When the Highway Code changes later in January, it will have an impact on all road users.
Motorists, cyclists and pedestrians will be affected by the new rules, which aim to create a “hierarchy” on the travel network.
Here’s everything you need to know before the UK-wide changes comes into force on January 29.
What is the hierarchy?
The new Highway Code “hierarchy of road users” puts “vulnerable” road users at the top.
Pedestrians, in particular children, elderly adults and those with disabilities, are in the first position, followed by cyclists, horse riders and motorcyclists.
Cars, vans and minibuses, larger passenger vehicles and HGVs make up the lower half of the hierarchy.
So what’s new?
In short, the changes will give pedestrians and cyclists priority over drivers at junctions.
Pedestrians previously only had the right of way if they were already crossing a road when a driver approached.

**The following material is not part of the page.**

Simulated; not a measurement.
{"formula": "CaAg2TiF8", "space_group": "P2/m", "property": "effective masses", "method": {"name": "r²SCAN without spin–orbit coupling or phonons, as the bare bands' conductivity masses, averaged over each edge's carriers at 300 K", "program": "The DFT code and BoltzTraP2 26.3.1"}, "notes": ["A carrier's mass is the harmonic mean over directions.", "The distance to the next band is the least at one k-point, among the states within 0.1 eV of the edge.", "A density-of-states mass gives the effective density of states at 300 K, and can lie under the conductivity mass where a band isn't parabolic.", "Values are capped at 50 mₑ. A heavier mass is only rough, and the interpolation's noise can make it far too light.", "Coordinates of k are in the reciprocal axes of the conventional cell.", "The remaining notes are on the crystal's structure and ground state.", "r²SCAN puts Cu's and Ag's filled d levels too high, so such a compound's gap is typically 1 to 2 eV too narrow, and can close."], "caution": "Some of these results are doubtful; see the notes after them.", "structure": {"cell": {"a": 4.711, "b": 6.807, "c": 5.661, "beta": 92.89}, "sites": [["Ag", "2i", 0, 0.259, 0], ["Ca", "1g", 0.5, 0, 0.5], ["Ti", "1h", 0.5, 0.5, 0.5], ["F", "2m", 0.1314, 0, 0.2539], ["F", "2n", 0.1768, 0.5, 0.2986], ["F", "4o", 0.3574, 0.2944, 0.6848]], "relaxed_in": "r²SCAN", "starting_structure": "a calculated one from the Alexandria database"}, "values": {"electron_mass_mₑ": 28, "electron_masses_by_direction_mₑ": {"along b": 16, "at 7° from [101]": 37, "at 17° from [10−1]": "over 50"}, "electron_density_of_states_mass_mₑ": 17, "effective_density_of_conduction_states_at_300_K_per_cm3": 1.7e+21, "conduction_bottom_at": "zone-boundary point k = (0.5, 0, −0.5)", "distance_to_the_next_conduction_band_eV": 0.11, "hole_mass_mₑ": 8.3, "hole_masses_by_direction_mₑ": {"along b": 5.0, "at 2° from [101]": 6.4, "at 13° from [10−1]": "over 50"}, "hole_density_of_states_mass_mₑ": 11, "effective_density_of_valence_states_at_300_K_per_cm3": 9.3e+20, "valence_top_at": "zone-boundary point k = (0.5, 0, 0)", "distance_to_the_next_valence_band_eV": 0.07}, "ground_state": {"method": "r²SCAN", "program": "dft", "energy_above_hull_meV_per_atom": 81, "magnetic_order": "none"}, "notes_on_the_results": {"notes": ["Electrons, whose edge lies at the zone-boundary point k = (0.5, 0, −0.5): 16.1 mₑ along b, 36.8 at 7° from [101] and 54 at 17° from [10−1], with a harmonic mean of 27.9. Their density-of-states mass, with all bands and valleys, is 16.6 mₑ. At the edge's own wavevector, the next band lies 0.20 eV higher. Among the states within 0.1 eV of the edge, that vertical distance falls to about 0.11 eV.", "Holes, whose edge lies at the zone-boundary point k = (0.5, 0, 0): 5.04 mₑ along b, 6.38 at 2° from [101] and 220 at 13° from [10−1], with a harmonic mean of 8.34. Their density-of-states mass, with all bands and valleys, is 11.1 mₑ. At the edge's own wavevector, the next band lies 0.33 eV lower. Among the states within 0.1 eV of the edge, that vertical distance falls to about 0.07 eV.", "The gap of these bands, 1.90 eV, is well under HSE06's with spin–orbit coupling, 3.38, so their edges may be other states than the real ones, or have other shapes."], "on_the_method": {"known_error": "We have no test on bands as narrow as its electrons' and holes', whose masses depend strongly on the functional, and whose real carriers often hop as small polarons."}}, "run_times": {"this_property": ["r²SCAN single point with band energies (12 atoms, 48 k-points, bands at 93 k-points): 24 s on 4 vCPUs (AMD EPYC).", "r²SCAN single point with band energies, 3 runs (12 atoms, 48 k-points): from 14 s (bands at 299 k-points) to 21 s (bands at 320 k-points) on 16 vCPUs (AMD EPYC), summing to 50 s.", "BoltzTraP2, band interpolation and Boltzmann transport (12 atoms, 5 bands, 352 irreducible k-points): 4 s on 4 vCPUs (AMD EPYC).", "Together these used 15 vCPU-minutes."]}}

Vehicles will now have to give way when someone is waiting to cross, similar to the rules for a zebra crossing.
Cyclists, meanwhile, will be advised to ride in the middle of the lane to make themselves more visible, and motorists will have to let them pass before turning into a new road.
Why is the code changing?
The UK Government, which is responsible for the Highway Code, says it wants to make the roads safer for cyclists, pedestrians and horse riders.
A majority of people who responded to a consultation on the changes agreed with them.
Will it cause problems?
Organisations representing cyclists and motorists both fear there could be disruption and other issues on the roads.
They are worried not enough has been done to inform road users about the changes.
“This puts the most vulnerable on our roads at unforgivable risk,” Duncan Dollimore, head of campaigns at Cycling UK, said.
“Now is the time to right the misunderstanding on our roads, not tomorrow when it is too late.”
The AA polled more than 13,000 members and found that just a third (33%) knew the changes were being introduced, with a fifth (20%) believing the plans were simply “false”.
Edmund King, AA president, said: “The government needs to up the ante on getting the message out to drivers about these changes.
“These are fundamental changes to the Highway Code and it is imperative road users understand them ahead of time.
“We had hoped that once the changes were initially announced back in June and finalised in December, there would be a big education push to alert drivers to these plans. This hasn’t happened, although we would still welcome it.”
However, the UK Government defended the publicity campaign to promote the changes.
A transport department spokesperson said: “The proposed upcoming changes to the Highway Code will improve safety for cyclists, pedestrians and horse riders and were announced to national press.
“The department has established a working group of key organisations to ensure that messages about the changes are as widespread as possible and our well-established THINK! campaign will continue to ensure all road users are aware both when these changes come into effect and beyond.”